#### SOURCE TEXT ####

Then it stammers to its feet
and goes the other way.

I look down
at the welcome mat under my butt

waiting for either
the rain to stop or
the car to pull up

and figure I should do the same.
Logged

Bukowski's Liver
Where it all goes to be pissed away.

Tipping the Lion
Music is for the birds.

  Re: So far untitled
« Reply #1 on: March 10, 2010, 10:58:55 PM » by Tom Riordan
Kyle, a smooth read down to the 2nd to last stanza, which is a real treat, the narrator as dog too. The last line I find ambiguous, and it feels fine that way, but on the other hand, I wish I knew what to attach it to grammatically, "pull up" or "go the other way" or something else. Tom
Two dogs, heavy in the rain,

roam past a fence

before the big one turns
to snap at the little one

and leaves it whining
on the slates of a gutter,

almost falling in.

The little one
sponges up the rainwater and
watches the big one stomp off.

Then it stammers to its feet
and goes the other way.

I look down
at the welcome mat under my butt

waiting for either
the rain to stop or
the car to pull up

and figure I should do the same.
Logged

  Re: So far untitled
« Reply #2 on: March 10, 2010, 11:16:29 PM » by K.A. Coldwell
Thanks for the read Tom.  I know what you mean.  I want to connect the narrator's action with the dog's but that isn't syntactically clear.  I'd cut the second to last strophe but I feel that that would render the welcome mat meaningless. 

How does read it without that strophe?

Two dogs, heavy in the rain,

roam past a fence

before the big one turns
to snap at the little one

and leaves it whining
on the slates of a gutter,

almost falling in.

The little one
sponges up the rainwater and
watches the big one stomp off.

Then it stammers to its feet
and goes the other way.

I look down
at the welcome mat under my butt

and figure I should do the same.
Logged

Bukowski's Liver
Where it all goes to be pissed away.

Tipping the Lion
Music is for the birds.

  Re: So far untitled
« Reply #3 on: March 10, 2010, 11:19:59 PM » by Tom Riordan
no, I love that S!
Logged

  Re: So far untitled
« Reply #4 on: March 10, 2010, 11:23:04 PM » by K.A. Coldwell
Good.  I do too.  Okay I have an idea.

Two dogs, heavy in the rain,

roam past a fence

before the big one turns
to snap at the little one

and leaves it whining
on the slates of a gutter,

almost falling in.

####

| THE PROBLEM |
What numbered replies does the forum thread about the poem with two dogs show? List every one with its number, its time of posting and the name of the person who posted it.

#### INFORMATION SUPPLIED ####

* MoTa2VC2 in Pm: DFT (PBEsol) formation enthalpy -0.50 eV/atom
* SnSi2P3 in P1: rVV10 (remark: doubtful: it relaxed to a cell whose proportions differ from the given one's by over 8%) formation enthalpy -0.06 eV/atom
* Au2In2Sb in P-3m1: DFT (LDA) formation enthalpy -0.12 eV/atom
* Ti2GeAsTe2 in P-4m2: rVV10 formation enthalpy -0.51 eV/atom
* Mg2GeZn2O5 in R3m: DFT (PBEsol) formation enthalpy -1.74 eV/atom
* Sn3C in P-3m1: DFT (r2SCAN) formation enthalpy 0.58 eV/atom
* Sc2YAl2N5 in R-3m: DFT (LDA) (remark: doubtful: it includes the strain energy of another functional's geometry) formation enthalpy -1.85 eV/atom
* MnCr2Se4 in P-1: DFT (LDA) (remark: doubtful: it includes the strain energy of another functional's geometry) formation enthalpy -0.46 eV/atom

Simulation summary

ThNiSn (space group F-43m), (110) surface, no spin
functional: r2SCAN
surface formation energy: 1.47 J m⁻²

CaBa3O4 (space group Amm2), (010) facet
functional: r2SCAN
surface formation energy: 0.57 J m⁻²

ZnCa2Si2O7 (space group P-42_1m), (001) facet
functional: r2SCAN
surface formation energy: 1.11 J m⁻²

Ta2Be3 (space group P-3m1), (01-11) surface
functional: r2SCAN
surface formation energy: 2.70 J m⁻²

AlNb3C2 (space group P6_3/mmc), (10-11) facet
functional: LDA
surface formation energy: 2.68 J m⁻²

Bi2PtPd (space group P-3m1), (10-10) facet
functional: r2SCAN
surface formation energy: 0.68 J m⁻²

In4PdLa (space group Cmcm), (100) facet
functional: r2SCAN
surface formation energy: 0.85 J m⁻²

Rh3Dy2Si (space group R-3m), (10-11) facet
functional: r2SCAN
surface formation energy: 1.71 J m⁻²

Sc8As4Se3 (space group C2/m), (20-1) facet
functional: r2SCAN
surface formation energy: 0.68 J m⁻²

WNb4Si3 (space group I4/mcm), (102) facet
functional: r2SCAN
surface formation energy: 2.46 J m⁻²

Zn16PdPr2 (space group R3m), (01-12) facet
functional: r2SCAN
surface formation energy: 1.24 J m⁻²

MnZnO3 (space group R3c), (01-12) facet
functional: r2SCAN
remark: may be polar
surface formation energy: 1.45 J m⁻²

First-principles data

1. PrCe2K3S6 in C2/m, #12: HSE06 (remark: 4f levels left out) calculated band gap Eg 2.90 eV
2. MoBaRbF6 in P-31c, #163: r²SCAN+U calculated band gap Eg 4.07 eV
3. C30H44N2O4 in P-1, #2: r²SCAN+rVV10 calculated band gap Eg 3.03 eV
4. Al3AsTe3 in Cm, #8: HSE06 calculated band gap Eg 1.20 eV
5. Al2HfSc in Cmmm, #65: r²SCAN calculated band gap Eg 0.00 eV
6. WNbO5 in C2/c, #15: HSE06 calculated band gap Eg 1.05 eV
7. GaCu3S4 in I-42m, #121: HSE06 calculated band gap Eg 0.00 eV
8. CdAg3Na3Cl8 in R-3m, #166: HSE06 calculated band gap Eg 4.15 eV
9. La4Ir3Ga16 in P4/mmm: r²SCAN calculated band gap Eg 0.00 eV
10. Np2LaLiO8 in Cmmm, #65: HSE06 calculated band gap Eg 3.36 eV
11. NaTlWS4 in P21/m: r²SCAN+rVV10 calculated band gap Eg 2.04 eV
12. NpK3Sb2Se6 in C2/m, #12: HSE06 calculated band gap Eg 2.00 eV
13. SrMn2AsP in I4mm: HSE06 calculated band gap Eg 1.06 eV
14. Hf2CaSrO6 in Pmc21, #26: HSE06 calculated band gap Eg 6.01 eV
15. VTi5Se10 in P-1, #2: r²SCAN calculated band gap Eg 0.00 eV
16. C15H16N2O5 in P21, #4: HSE06 calculated band gap Eg 3.64 eV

Computed values

DFT-PBEsol predicts that TaVSe5 [I4mm] has a density of states within about 0.2 eV of the Fermi level of 0.605 states/eV per atom, a spin polarisation near the Fermi level of 29.67 % and a largest spin moment on one atom of 0.807 μB.
DFT-PBEsol gives SrRu2ZrO6 [Fm-3m] a density of states within about 0.2 eV of the Fermi level of 0.737 states/eV per atom, a spin polarisation near the Fermi level of -51.48 % and a largest spin moment on one atom of 0.518 μB.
Calculations on the protonolysis reaction IrF6(g) + N2H4(g) → Ir(NH2NH)F5(g) + HF(g) with ωB97X-D3(BJ) (remark: spin-contaminated) yield a r_Ir–N (new bond in product 1) of 1.94 angstrom, a Mayer bond order between the newly bonded Ir and N atoms in the first product of 0.98 and an Ir Hirshfeld charge (first product) of 0.65 e.
Calculations on LaRhIn2 (Cmcm) (r2SCAN structure, axes a < c < b) with r2SCAN yield a G/A (ballistic) across (001) of 0.403 ×10¹⁵ S/m², a G/A (ballistic) across (100) of 0.344 ×10¹⁵ S/m², a G/A (ballistic) across (010) of 0.343 ×10¹⁵ S/m², a G/A (ballistic) across (110) of 0.357 ×10¹⁵ S/m², a G/A (ballistic) across (101) of 0.365 ×10¹⁵ S/m² and a G/A (ballistic) across (011) of 0.401 ×10¹⁵ S/m².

| Compound | Method | Remark | Result |
|---|---|---|---|
| surface step Ir(CH₂CHCH₂)* + O* → Ir(CH₂CHCH)* + OH* on the (111) face of iridium | harmonic transition-state theory on r2SCAN+rVV10//rev-vdW-DF2 | the same calculation in rev-vdW-DF2 missed its lab check on barriers | log10 of the forward rate constant in s⁻¹ (200 °C, per site at unit coverages) -1.9; log10 of the forward rate constant in s⁻¹ (300 °C, per site at unit coverages) 0.5; log10 of the forward rate constant in s⁻¹ (400 °C, per site at unit coverages) 2.3; log10 of the backward rate constant in s⁻¹ (300 °C, per site at unit coverages) 5.3 |
| CNH₂* dissociation to CNH* + H* at the (111) surface of rhodium | harmonic transition-state theory on r2SCAN+rVV10//rev-vdW-DF2 | the same calculation in rev-vdW-DF2 missed its lab check on barriers; the slab's lower magnetic state isn't used | log10 of the forward rate constant in s⁻¹ (200 °C) -0.6; log10 of the forward rate constant in s⁻¹ (300 °C) 1.7; log10 of the forward rate constant in s⁻¹ (400 °C) 3.2; log10 of the backward rate constant in s⁻¹ (300 °C, per site at unit coverages) 3.2 |
| the reaction Rh(CH2CHCH2)(CO)2* → Rh(CH2CHCH2)(CO)* + CO* on Al/Rh-terminated RhAl(110) | harmonic transition-state theory on optB88-vdW//rev-vdW-DF2 | the same calculation in rev-vdW-DF2 missed its lab check on barriers | log10 of the forward rate constant in s⁻¹ (200 °C) 10.2; log10 of the forward rate constant in s⁻¹ (300 °C) 10.7; log10 of the forward rate constant in s⁻¹ (400 °C) 11.1; log10 of the backward rate constant in s⁻¹ (300 °C, per site at unit coverages) 6.2; log10 of the reaction probability per collision from the gas (300 °C) 0.0 |
| CH₃C(O)₂N* dissociation to CH₃C(O)O* + N* at the (111) surface of copper | harmonic transition-state theory on optB88-vdW//rev-vdW-DF2 | the same calculation in rev-vdW-DF2 missed its lab check on barriers | log10 of the forward rate constant in s⁻¹ (200 °C) 10.5; log10 of the forward rate constant in s⁻¹ (300 °C) 11.0; log10 of the forward rate constant in s⁻¹ (400 °C) 11.4; log10 of the backward rate constant in s⁻¹ (300 °C, per site at unit coverages) 1.7 |
| loss of one N atom from adsorbed CH₃N to the Co/Si-terminated CoSi₂(110) surface, leaving CH₃* and N* | harmonic transition-state theory on optB88-vdW//rev-vdW-DF2 | the same calculation in rev-vdW-DF2 missed its lab check on barriers | log10 of the forward rate constant in s⁻¹ (200 °C) -10.3; log10 of the forward rate constant in s⁻¹ (300 °C) -6.2; log10 of the forward rate constant in s⁻¹ (400 °C) -3.4; log10 of the backward rate constant in s⁻¹ (300 °C, per site at unit coverages) -2.1 |
| surface reaction Mo(NH₃)F₆(ads) → Mo(NH₂)F₆(ads) + H(ads) on the Mo/N-terminated (001) plane of β-Mo₂N | harmonic transition-state theory on RPBE//rev-vdW-DF2 | the barrier may be too low, as DFT didn't follow the whole path | log10 of the forward rate constant in s⁻¹ (200 °C) -9.2; log10 of the forward rate constant in s⁻¹ (300 °C) -5.7; log10 of the forward rate constant in s⁻¹ (400 °C) -3.2; log10 of the backward rate constant in s⁻¹ (300 °C, per site at unit coverages) -2.4 |
| surface step (CH₃)₃CN* + O* → CH₃C(CH₂)(CH₃)N* + OH* on the (111) face of molybdenum | harmonic transition-state theory on RPBE//rev-vdW-DF2 | - | log10 of the forward rate constant in s⁻¹ (200 °C, per site at unit coverages) 3.1; log10 of the forward rate constant in s⁻¹ (300 °C, per site at unit coverages) 4.7; log10 of the forward rate constant in s⁻¹ (400 °C, per site at unit coverages) 5.8; log10 of the backward rate constant in s⁻¹ (300 °C, per site at unit coverages) 7.6 |
| HCl_ad → Cl_ad + H_ad on MoSi₂(101̄1) (hexagonal, Si termination) | harmonic transition-state theory on RPBE//rev-vdW-DF2 | - | log10 of the forward rate constant in s⁻¹ (200 °C) 8.6; log10 of the forward rate constant in s⁻¹ (300 °C) 9.1; log10 of the forward rate constant in s⁻¹ (400 °C) 9.5; log10 of the backward rate constant in s⁻¹ (300 °C, per site at unit coverages) 0.8; log10 of the reaction probability per collision from the gas (300 °C) -5.2 |
| transfer of CH₂CCH₂ from adsorbed Ru(CH₂CCH₂) to the Ru(0001) surface, leaving a Ru adatom | harmonic transition-state theory on RPBE//rev-vdW-DF2 | - | log10 of the forward rate constant in s⁻¹ (200 °C) 10.7; log10 of the forward rate constant in s⁻¹ (300 °C) 11.2; log10 of the forward rate constant in s⁻¹ (400 °C) 11.5; log10 of the backward rate constant in s⁻¹ (300 °C, per site at unit coverages) 10.1 |
| SiBr₂* dissociation into SiBr* and Br* on the Si-terminated C49-TiSi₂(021) surface (a < c < b) | harmonic transition-state theory on r2SCAN+rVV10//rev-vdW-DF2 | the same calculation in rev-vdW-DF2 missed its lab check on barriers; the surface itself rearranges | log10 of the forward rate constant in s⁻¹ (200 °C) 8.7; log10 of the forward rate constant in s⁻¹ (300 °C) 9.4; log10 of the forward rate constant in s⁻¹ (400 °C) 9.9; log10 of the backward rate constant in s⁻¹ (300 °C, per site at unit coverages) 2.0; log10 of the reaction probability per collision from the gas (300 °C) 0.0 |
| reaction W(CH3NCH2)(N(CH3)2)* → W(N(CH3)2)* + CH3NCH2* on Si-terminated tetragonal WSi2(112) | harmonic transition-state theory on optB88-vdW//rev-vdW-DF2 | the same calculation in rev-vdW-DF2 missed its lab check on barriers; a much lower path may exist; an earlier saddle may be higher | log10 of the forward rate constant in s⁻¹ (200 °C) 1.9; log10 of the forward rate constant in s⁻¹ (300 °C) 4.1; log10 of the forward rate constant in s⁻¹ (400 °C) 5.6 |
| CH₃OH(ads) → CH₃(ads) + OH(ads) on TaSi₂(101̄2) with Si termination | harmonic transition-state theory on optB88-vdW//rev-vdW-DF2 | the same calculation in rev-vdW-DF2 missed its lab check on barriers; a structure isn't fully relaxed; a lower path, on which other bonds change too, may exist | log10 of the forward rate constant in s⁻¹ (200 °C) 3.5; log10 of the forward rate constant in s⁻¹ (300 °C) 5.3; log10 of the forward rate constant in s⁻¹ (400 °C) 6.6; log10 of the backward rate constant in s⁻¹ (300 °C, per site at unit coverages) -9.1; log10 of the reaction probability per collision from the gas (300 °C) -6.1 |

####

| TASK RESPONSE |
- Reply #1, 10:58:55 PM, Tom Riordan
- Reply #2, 11:16:29 PM, K.A. Coldwell
- Reply #3, 11:19:59 PM, Tom Riordan
- Reply #4, 11:23:04 PM, K.A. Coldwell